== Action item ==
The expected output is the first line of the data below and every line after it, up to and including the line containing "[DFT (PBEsol)] SrMnIrAs2", each reproduced exactly.

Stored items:

[r2SCAN meta-GGA] CoCuAl5 [R3m]: magnetic moment = 0.1 μ_B/atom
[PBEsol+U] NpI3 [P63/m] (remark: not the ground state): magnetic moment = 1.0 μ_B/atom
[DFT (PBEsol)] SrMnIrAs2 (strontium manganese iridium arsenide) [F222], uniaxial strain ε = -1.6% along [001]: magnetic moment = 0.0 μ_B/atom
[rMS-RPBEl] intermetallic TaNbNiAl [F-43m], at the lattice parameters of TaMoNiAl: magnetic moment = 0.0 μ_B/atom
[DFT (PBEsol)] CrNi3 [Pmmm], +1% biaxial strain in the (001) plane: magnetic moment = 0.0 μ_B/atom
[r2SCAN meta-GGA] ClGdO4Sb2 [P4/mmm]: magnetic moment = 0.9 μ_B/atom
[DFT-LDA] potassium hexafluoroosmate(V) [R-3]: magnetic moment = 0.4 μ_B/atom
[DFT (PBEsol)] CsTlRuCl6 [F-43m]: magnetic moment = 0.2 μ_B/atom
[DFT (PBEsol)] FeGaIr2PdTi2Zn [I212121], uniaxial strain ε = -2.4% along [100]: magnetic moment = 0.0 μ_B/atom
[TM] PSeV [Immm]: magnetic moment = 0.2 μ_B/atom
[HSE06 hybrid DFT] NiCo2HfO6 (nickel cobalt hafnium oxide) [R3], +1.6% isotropic strain within the (0001) plane: magnetic moment = 0.2 μ_B/atom
[PBEsol+SOC] Fe6PtPd [Fm-3m], +0.5% uniaxial strain along [001]: magnetic moment = 2.0 μ_B/atom
[DFT (PBEsol)] ScMnGe (scandium manganese germanide) [Pnma] (remark: not the ground state): magnetic moment = 0.7 μ_B/atom
[DFT (PBEsol)] intermetallic Co5Al [P-62m], at a pressure of 2 GPa: magnetic moment = 1.1 μ_B/atom
[HSE06 hybrid DFT] MnMoSe3Te [Pm] (remark: doubtful): magnetic moment = 0.3 μ_B/atom
[HSE12s] BaFeLaO6Ta [Cm]: magnetic moment = 0.4 μ_B/atom
[vdW-DF-cx] La2NiO4 (lanthanum nickel oxide) [I4/mmm], +5.4% shear, axes [100] and [001] (remark: not the ground state): magnetic moment = 0.1 μ_B/atom
[r2SCAN meta-GGA] CuPtF6 (copper platinum fluoride) [P-1]: magnetic moment = 0.1 μ_B/atom
[DFT (PBEsol)] intermetallic Co2NiAl5 [R-3m], at a pressure of 4.5 GPa: magnetic moment = 0.4 μ_B/atom
[AM05] intermetallic CoTaMo4 [Cmmm], at the lattice parameters of TiTaMo4: magnetic moment = 0.3 μ_B/atom
[SCAN+rVV10] intermetallic Fe3Ni2 [P4/mmm]: magnetic moment = 1.9 μ_B/atom; vs experiment: Fe0.6Ni0.4 (alloy, Fm-3m): saturation moment per atom 1.82 μB
[DFT-LDA] Fe2CoB2 [Immm], at 5 GPa: magnetic moment = 0.7 μ_B/atom
[rVV10] CrGa2S4 (chromium gallium sulfide) [P-3m1]: magnetic moment = 0.5 μ_B/atom
[HSE06 hybrid DFT] Sr2RuAlO6 (strontium ruthenium aluminum oxide) [Fm-3m], -1% isotropic strain within the (001) plane (remark: not the ground state): magnetic moment = 0.3 μ_B/atom
[HSE06 hybrid DFT] Mg2MnN3 (magnesium manganese nitride) [P-1], uniaxial strain ε = -3% along [001]: magnetic moment = 0.0 μ_B/atom
[DFT-LDA] intermetallic IrNi3Cu4 [Cmm2]: magnetic moment = 0.1 μ_B/atom
[DFT (PBEsol)] Ni8Si (nickel silicide) [I4/mmm]: magnetic moment = 0.3 μ_B/atom
[HSE06 hybrid DFT] L12 CoPt3, +2% isotropic strain within the (110) plane: magnetic moment = 0.8 μ_B/atom; vs experiment: unstrained Co0.25Pt0.75 (Pm-3m): saturation moment per atom 0.7 μB
[r2SCAN meta-GGA] Co4Al3Ge (cobalt aluminum germanide) [Pmmm]: magnetic moment = 0.2 μ_B/atom
[HSE06 hybrid DFT] intermetallic MnAl6Pb2 [P-62m]: magnetic moment = 0.2 μ_B/atom
[r2SCAN meta-GGA] CoPtCuAl5 [P4mm]: magnetic moment = 0.1 μ_B/atom
[HSE06 hybrid DFT] intermetallic Nb2VPt [P42/mmc], magnetic moments reversed on every other (100) plane: magnetic moment = 0.0 μ_B/atom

Computed values

Cu3Au-type Ag3Au / r²SCAN / lowest Γ-point phonon frequency excluding acoustic modes (imaginary reported as negative) 96.46 cm-1
Ca3ZnO4 in R-3m / MACE-MPA-0 (machine-learned potential) / VRH shear modulus G 44.70 GPa / isotropic Young's modulus in the Voigt–Reuss–Hill (VRH) scheme 119.0 GPa / total energy with respect to the Imm2 structure -51.66 meV per atom / ν (Hill average) 0.331 / longitudinal sound speed in the polycrystalline material 6.663 km s⁻¹ / transverse elastic wave velocity in the polycrystal 3.353 km s⁻¹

Calculated properties

| Formula | Symmetry | Case | Method | Remark | Result | expt. |
|---|---|---|---|---|---|---|
| Ru | Fm-3m | - | DFT-PBE | - | volume 14.0 Å³ per atom | Ru (P63/mmc): volume = 13.55 Å³/atom (diffraction) |
| Fe2OSe | I-4m2 | - | DFT-PBE | not the ground state | net magnetic moment 1.45 μB per atom | - |
| monoclinic SnPtS4 | P2/m | -2.25% biaxial strain in the (001) plane | MACE-MPA-0+D3(BJ) (machine-learned potential) | - | volume 19.8 Å³ per atom | - |
| cubic Mg2LiPd | Fm-3m | - | DFT-PBE | - | volume 17.1 Å³ per atom | - |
First-principles data

LaMg2Co (Cmcm) | r2SCAN meta-GGA | calculated energy band gap 0.00 eV
hexagonal EuSnSi₃O₉ (P-6c2) | HSE06 hybrid DFT | calculated smallest direct gap 2.29 eV
tetragonal Sr₂Mg₄InSn₃ (P-4m2) | r2SCAN meta-GGA | reflectivity (450 nm) 56 % | reflectivity (550 nm) 50 % | reflectivity (633 nm) 41 % | reflectivity (650 nm) 41 %
tetragonal NbRhPtCu (I-4m2) | r2SCAN meta-GGA | V/N 14.5 A^3/atom
monoclinic Sc₃O₂Se₂ (C2/m) | r2SCAN meta-GGA | λ at the reflectance dip 610 nm | reflectance R(λ_dip) 11 %
orthorhombic Ca₃In₂Ga₉ (Immm) | r2SCAN meta-GGA | plasma energy 5.16 eV | root-mean-square Fermi velocity 8.20 ×10⁵ m/s | ρ·λ 16.3 ×10⁻¹⁶ Ω m² | lowest free-carrier plasma energy 4.65 eV | maximum plasma frequency 5.59 eV | ρ_0λ along the best axis 15.0 ×10⁻¹⁶ Ω m²
Ag8InGa4 (C2/m) | r2SCAN meta-GGA | V/N 17.4 A^3/atom
cubic CuHf₄S₈ (F-43m) | r2SCAN meta-GGA | L* 65 | a* coordinate in CIELAB color space -11 | yellowness (b*) 4 | CIELAB chroma 12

Computed values

* Sc2C3N6 (R-3c): DD-RSH-CAM calculated largest spacing between adjacent energy levels near the Fermi level 5.989 eV, calculated highest occupied to lowest unoccupied eigenvalue gap 5.989 eV
* chalcopyrite MgSiP2, titanium substituting for magnesium, 1 in 8: DD-r²SCANH calculated largest spacing between adjacent energy levels near the Fermi level 1.177 eV, calculated highest occupied to lowest unoccupied eigenvalue gap 1.177 eV, total spin magnetic moment of the cell 2 Bohr magnetons, maximum atom-resolved spin moment 1.464 Bohr magnetons; vs expt.: undoped MgSiP2 (chalcopyrite, I-42d): band gap 2.03 eV (298 K, pseudodirect, E perpendicular to c, photoconductivity)
* ordered BaY2Se2.5S0.5 (C2/m): SevenNet-l3i5 (machine-learned potential) E_form -1.89 eV atom⁻¹
* Mg4In4Ga (Cm): DFT-PBEsol E_form -0.08 eV atom⁻¹
* eta-Ti4Ni2O, platinum substituting for nickel, 1 in 8: DFT-HSE06 (remark: doubtful: it includes the strain energy of another functional's geometry) energy of substitution -1.06 eV
* Al3PSb2 (P3m1): DFT-HSE06 calculated largest spacing between adjacent energy levels near the Fermi level 0.935 eV, calculated highest occupied to lowest unoccupied eigenvalue gap 0.935 eV
* Na2HgSe2(110) (I4/mmm), 9.0 Å film: DFT-HSE06 CBM depth below vacuum 3.28 eV
* beta-Ti3Au (Pm-3n), Mo substituting for Au, 1 in 8: OFR2 density of states within about 0.4 eV of the Fermi energy 1.218 states/eV per atom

First-principles data

| compound | space group | system | theory | magnitude of the RPA energy difference from the ZrBeSi-type phase [meV/atom] |
|---|---|---|---|---|
| NaSrSb | F-43m | type: ZrBeSi | derived from the RPA on a second structure type (on r2SCAN's orbitals) | 14 |
| NaCaSb | P-62m | - | derived from the RPA on a second structure type (on r2SCAN's orbitals) | 7 |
Task: estimate the r2SCAN+rVV10 result for AsTe2 (P-3m1) (remark: elastically unstable).
Answer: density 6.63 g/cm³

Task: estimate the DFT-r2SCAN result for Ba2RhAuZn6 (Fm-3m).
Answer: density 6.79 g/cm³

Q: What does DFT-r2SCAN give for AsSiZr (Pnma) (remark: elastically unstable)?
A: The density is 5.92 g/cm³.

Task: estimate the DFT-r2SCAN result for BiCuF5 (C2/c).
Answer: density 5.64 g/cm³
First-principles data

Y2C electride (space group R-3m)
functional: DFT (r2SCAN)
unit-cell edge length a: 3.620 Å
c lattice constant: 18.387 Å
experimental value: a = 3.625, c = 17.964 Å (diffraction)

rhombohedral perovskite cesium trichlorogermanate
functional: rVV10
unit-cell edge length a: 7.526 Å
c lattice constant: 9.303 Å

zirconium silicon sulfide (space group P4/nmm)
functional: BEEF-vdW
unit-cell edge length a: 3.553 Å
c lattice constant: 8.181 Å
experimental value: a = 3.55, c = 8.07 Å (PbFCl type, X-ray diffraction)

Pr3Ga3Ge2O10S3 (space group P-62c)
functional: BEEF-vdW
unit-cell edge length a: 10.244 Å
c lattice constant: 7.479 Å

iridium(IV) selenide (space group Pnma)
functional: revPBE
unit-cell edge length a: 21.372 Å
unit cell dimension b: 3.816 Å
c lattice constant: 6.048 Å
experimental value: a = 20.94, b = 3.74, c = 5.93 Å (diffraction, on the paper's own axes)

Tl2Hg3S4 (space group C2/c)
functional: r2SCAN-L
unit-cell edge length a: 11.852 Å
unit cell dimension b: 6.776 Å
c lattice constant: 13.427 Å
lattice parameter β: 113.55 degrees

WOF4 (space group P-1)
functional: r2SCANh
unit-cell edge length a: 5.101 Å
unit cell dimension b: 8.667 Å
c lattice constant: 8.691 Å
unit cell angle ∠(b, c): 112.17 degrees
lattice parameter β: 93.43 degrees
unit-cell parameter γ: 93.70 degrees

Cs2CdGe3Se8 (space group P212121)
functional: rev-vdW-DF2
unit-cell edge length a: 7.727 Å
unit cell dimension b: 12.524 Å
c lattice constant: 17.980 Å
experimental value: a = 7.705, b = 12.682, c = 17.821 Å (293 K, diffraction, on the paper's own axes)

Sm2Ti2O5S2 (space group I4/mmm)
functional: BEEF-vdW
unit-cell edge length a: 3.839 Å
c lattice constant: 23.416 Å
experimental value: a = 3.819, c = 22.964 Å (diffraction)

K2PdSe10 (space group Pbam)
functional: r2SCAN+D3
unit-cell edge length a: 8.327 Å
unit cell dimension b: 16.494 Å
c lattice constant: 10.990 Å

bcc molybdenum
functional: DFT (r2SCAN)
unit-cell edge length a: 3.151 Å
experimental value: a = 3.14 Å (bcc, 298 K)

sodium triborate (space group P21/c)
functional: DFT (r2SCAN)
unit-cell edge length a: 8.921 Å
unit cell dimension b: 11.084 Å
c lattice constant: 12.066 Å
lattice parameter β: 90.32 degrees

DFT (PBEsol) predicts that the (010) surface of ScAgSnS3 (Cmcm) (6.8 Å film) has a calculated electronic band gap of 1.60 eV.

DFT (PBEsol) gives the (101̄0) face of RuCoCu (No. 164) (6.7 Å film) a ⟨d_NN⟩ of 2.423 Å, a height difference between the highest and lowest nuclei in the film of 5.627 Å and a minimum distance between any two atoms of 2.289 Å.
DFT results

At the PBE+D3(BJ) level, ordered WSe0.25S1.75 in R3m (biaxially strained by -1% in the (0001) plane) (remark: without LO-TO splitting) shows an ω_max(Γ) of 431 cm⁻¹.
At the RPBE level, α-Sn (remark: without LO-TO splitting) shows an ω_max(Γ) of 169 cm⁻¹. As measured, Sn (alpha-Sn, diamond structure, Fd-3m) has a highest zone-centre phonon of 197 cm⁻¹ (film, Raman spectroscopy).
According to PET-OMAD-S (machine-learned potential), Ge4PbC3 in P3m1 (remark: without LO-TO splitting) has an ω_max(Γ) of 814 cm⁻¹.
According to SevenNet-0 (machine-learned potential), CaIn2SbP in P63mc (remark: without LO-TO splitting) has an ω_max(Γ) of 204 cm⁻¹.
At the PET-MAD-S 1.6 (machine-learned potential) level, MoCSi in I4mm (remark: without LO-TO splitting) shows an ω_max(Γ) of 573 cm⁻¹.
At the r2SCAN level, GeZrO4 in Cmmm (remark: without LO-TO splitting) shows an ω_max(Γ) of 806 cm⁻¹. In the lab, GeZrO4 (I41/a) shows a highest zone-centre phonon of 802 cm⁻¹ (powder, Raman spectroscopy).
At the PET-OMAD-S (machine-learned potential) level, HfTi2CN2 in P3m1 (remark: without LO-TO splitting) shows an ω_max(Γ) of 653 cm⁻¹.
At the PBEsol level, Cd6S5Se in P3m1 (remark: without LO-TO splitting) shows an ω_max(Γ) of 294 cm⁻¹.
According to PBEsol, Mg6ZnS7 in R-3m (remark: without LO-TO splitting) has an ω_max(Γ) of 397 cm⁻¹.
At the PET-OMAD-S (machine-learned potential) level, defect chalcopyrite ZnIn2Se4 (+2% biaxial strain parallel to (001), zero out-of-plane strain) (remark: without LO-TO splitting) shows an ω_max(Γ) of 203 cm⁻¹.
At the PET-OMat-S (machine-learned potential) level, GaAl2BN4 in Pm (remark: without LO-TO splitting) shows an ω_max(Γ) of 915 cm⁻¹.
According to SevenNet-0 (machine-learned potential), CsCl-type RhAl (remark: without LO-TO splitting) has an ω_max(Γ) of 235 cm⁻¹.
According to PET-OMat-S+D3(BJ) (machine-learned potential), GeTi3O8 in P312 (ε_[0001] = -3%, uniaxial) (remark: without LO-TO splitting) has an ω_max(Γ) of 1035 cm⁻¹.
At the MACE-MPA-0 (machine-learned potential) level, La3PrO4Cl4 in I4mm (remark: without LO-TO splitting) shows an ω_max(Γ) of 496 cm⁻¹.
At the PBE level, B3 AlP (+1.6% biaxial strain parallel to (001), zero out-of-plane strain) (remark: without LO-TO splitting) shows an ω_max(Γ) of 412 cm⁻¹. Experimentally, unstrained AlP (F-43m) has a zone-centre TO phonon of 54.6 meV, or 440 cm⁻¹ (300 K).
According to PBEsol, TiTaRu2 in P4/mmm (at 2 GPa) (remark: without LO-TO splitting) has an ω_max(Γ) of 278 cm⁻¹.
At the MACE-MPA-0 (machine-learned potential) level, Zr2HfGeSi2N8 in Cm (remark: without LO-TO splitting) shows an ω_max(Γ) of 812 cm⁻¹.
At the PET-MAD-S 1.6 (machine-learned potential) level, HfW4NbC6 in P3m1 (remark: without LO-TO splitting) shows an ω_max(Γ) of 677 cm⁻¹.
According to PBE, TlAlH4 in I4/mcm (remark: without LO-TO splitting) has an ω_max(Γ) of 1812 cm⁻¹.
At the r2SCAN level, hcp Ni in P63/mmc (remark: without LO-TO splitting) shows an ω_max(Γ) of 290 cm⁻¹.
At the PBEsol level, YAu2Cd in Fm-3m (remark: without LO-TO splitting) shows an ω_max(Γ) of 160 cm⁻¹.
At the PET-OMat-S (machine-learned potential) level, YGaAlN3 in P3m1 (remark: without LO-TO splitting) shows an ω_max(Γ) of 742 cm⁻¹.
At the PBEsol level, ordered Hf0.5Zr0.5GeO4 in I-4m2 (-4.5% biaxial strain parallel to (001), zero out-of-plane strain) (remark: without LO-TO splitting) shows an ω_max(Γ) of 1014 cm⁻¹.
At the PET-OMat-S (machine-learned potential) level, MnFe2 in P-3m1 (biaxially strained by -1.5% in the (0001) plane) (remark: without LO-TO splitting) shows an ω_max(Γ) of 248 cm⁻¹.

Crystal	Space group	System	Method	Remark	Surface formation energy [J/m^2]
NiZnAl4(112)	I41/amd	NM calculation	r2SCAN	-	1.3
Mg2MnFe3(10-10)	P63/mmc	-	r2SCAN	-	1.5
CuZn2AlSe4	I-4	(102) surface	r2SCAN	-	0.5
Sr2Rh12As7(0001)	P-6	-	r2SCAN	-	1.4
Ag2CdGeTe2Se2(100)	C2	-	r2SCAN+rVV10	may be polar	0.8
LiPF6·3H2O	P63mc	(10-11) surface	r2SCAN+rVV10	-	0.2
BaPd4Sn2(110)	I4/mcm	-	r2SCAN	-	0.9
zinc-blende MgSe(211)	F-43m	-	r2SCAN+rVV10	-	0.8
ordered Ga0.25Al0.75As(310)	P-43m	-	r2SCAN	-	1.1
YbBr2(121)	Pbcn	-	r2SCAN	perhaps lowered by a distortion	0.4
InSnBr3	R3c	(11-23) surface	r2SCAN+rVV10	-	0.2
La2Ni2Cd3(101)	Cmmm	NM calculation	r2SCAN	-	0.7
First-principles data

orthorhombic SrZn2Ti2O7 (Imm2), at 300 K / r²SCAN / frequency at 50% cumulative lattice thermal conductivity for 100 nm grains 78 1/cm / frequency at 90% cumulative lattice thermal conductivity for 100 nm grains 297 1/cm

When K4FrI5 (Immm) is calculated with r2SCAN+rVV10, the K 3p PDOS per atom integrated over occupied states is 6.0, the centre of gravity of the occupied K 3p states with respect to the top of the valence band is -12.37 eV, the I 5p PDOS per atom integrated over occupied states is 5.7 and the centre of gravity of the occupied I 5p states with respect to the top of the valence band is -0.54 eV. We ran r²SCAN on Al4Pd4Mg5 (I4/m) and found that its elastic stiffness C11 is 115 GPa, its elastic stiffness C12 is 58.6 GPa, its elastic stiffness C13 is 83.7 GPa, its elastic stiffness C33 is 97.1 GPa, its elastic stiffness C44 is 60.3 GPa and its elastic stiffness C66 is 39.2 GPa. We ran r²SCAN on pyrite FeS2 (Pa-3) and found that its electron DOS mass mde is 0.44 mₑ, its 300 K effective density of conduction-band states NC is 7.4e+18 cm⁻³, its energy difference between the first and second conduction bands is 0.99 eV, its valence-band hole effective mass is 8.2 mₑ, its mh* (DOS) is 24 mₑ and its 300 K effective density of valence-band states NV is 2.9e+21 cm⁻³. When ScRh6Ir (Fm-3m) is calculated with HSE06, the computed bandgap is 0.00 eV.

Calculated properties

- glassy titanium tantalum niobium oxide (Ti0.61Ta0.33Nb0.06O2.195): r²SCAN (remark: a learned potential made the glass) static dielectric constant ε_0 26.1
- amorphous Al57Y33Zr10 oxide: r²SCAN (remark: a learned potential made the glass) static dielectric constant ε_0 14.2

Computed values

(010)-oriented In2IrLa surface [Cmcm, No. 63], slab thickness = 15.3 Å / BEEF-vdW / electronic density of states near the Fermi level (within about 0.2 eV) 0.558 states/eV per atom
(100)-oriented AlZn2CaSi surface [I-4m2, No. 119], slab thickness = 4.0 Å / GGA-PBEsol (remark: doubtful) / electronic density of states near the Fermi level (within about 0.2 eV) 0.672 states/eV per atom
IrPt8 [I4/mmm] / GGA-PBEsol / electronic density of states near the Fermi level (within about 0.2 eV) 1.765 states/eV per atom
Fe4CoPt2Ni [P4mm], (110) surface, 3.8 Å film / r²SCAN / electronic density of states near the Fermi level (within about 0.2 eV) 0.711 states/eV per atom / spin polarization near the Fermi level -59.37 % / maximum spin magnetic moment on a single atom 3.389 μB
(11-20)-oriented Nb3ZrN4 surface [P-6m2, No. 187], slab thickness = 7.5 Å / HSE / electronic density of states near the Fermi level (within about 0.2 eV) 0.426 states/eV per atom
(110)-oriented Ir2ZrCa surface [P4/mmm, No. 123], slab thickness = 9.1 Å / r²SCAN+SOC (remark: doubtful) / electronic density of states near the Fermi level (within about 0.2 eV) 0.789 states/eV per atom
(100)-oriented Pd3Ta surface [Pmmn, No. 59], slab thickness = 11.3 Å / rMS-RPBEl / electronic density of states near the Fermi level (within about 0.2 eV) 0.516 states/eV per atom
MgHfZn2 [Fm-3m], (110) surface, 6.9 Å film / r²SCAN+SOC / electronic density of states near the Fermi level (within about 0.2 eV) 0.496 states/eV per atom
(100)-oriented Mn3Sr2As2O2 surface [I4/mmm, No. 139], slab thickness = 3.9 Å / vdW-DF (remark: doubtful) / electronic density of states near the Fermi level (within about 0.2 eV) 0.547 states/eV per atom
ordered Mg0.2Cd0.8O [I4/m, No. 87] / GGA-PBEsol / electronic density of states near the Fermi level (within about 0.2 eV) 0.128 states/eV per atom / Voigt–Reuss–Hill shear modulus 55.16 GPa / Hill Young's modulus EH 146.9 GPa / elastic stiffness coefficient c11 213.1 GPa / elastic stiffness coefficient c12 110.5 GPa / elastic stiffness coefficient c13 111.0 GPa
(110)-oriented Ga3AuRh surface [C2/m, No. 12], slab thickness = 13.1 Å / r²SCAN+D3(BJ) / electronic density of states near the Fermi level (within about 0.2 eV) 0.322 states/eV per atom
(110)-oriented CoRuTiGe surface [F-43m, No. 216], slab thickness = 4.2 Å / GGA-PBEsol / electronic density of states near the Fermi level (within about 0.2 eV) 0.641 states/eV per atom / maximum spin magnetic moment on a single atom 0.000 μB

== Problem solution ==
[r2SCAN meta-GGA] CoCuAl5 [R3m]: magnetic moment = 0.1 μ_B/atom
[PBEsol+U] NpI3 [P63/m] (remark: not the ground state): magnetic moment = 1.0 μ_B/atom
[DFT (PBEsol)] SrMnIrAs2 (strontium manganese iridium arsenide) [F222], uniaxial strain ε = -1.6% along [001]: magnetic moment = 0.0 μ_B/atom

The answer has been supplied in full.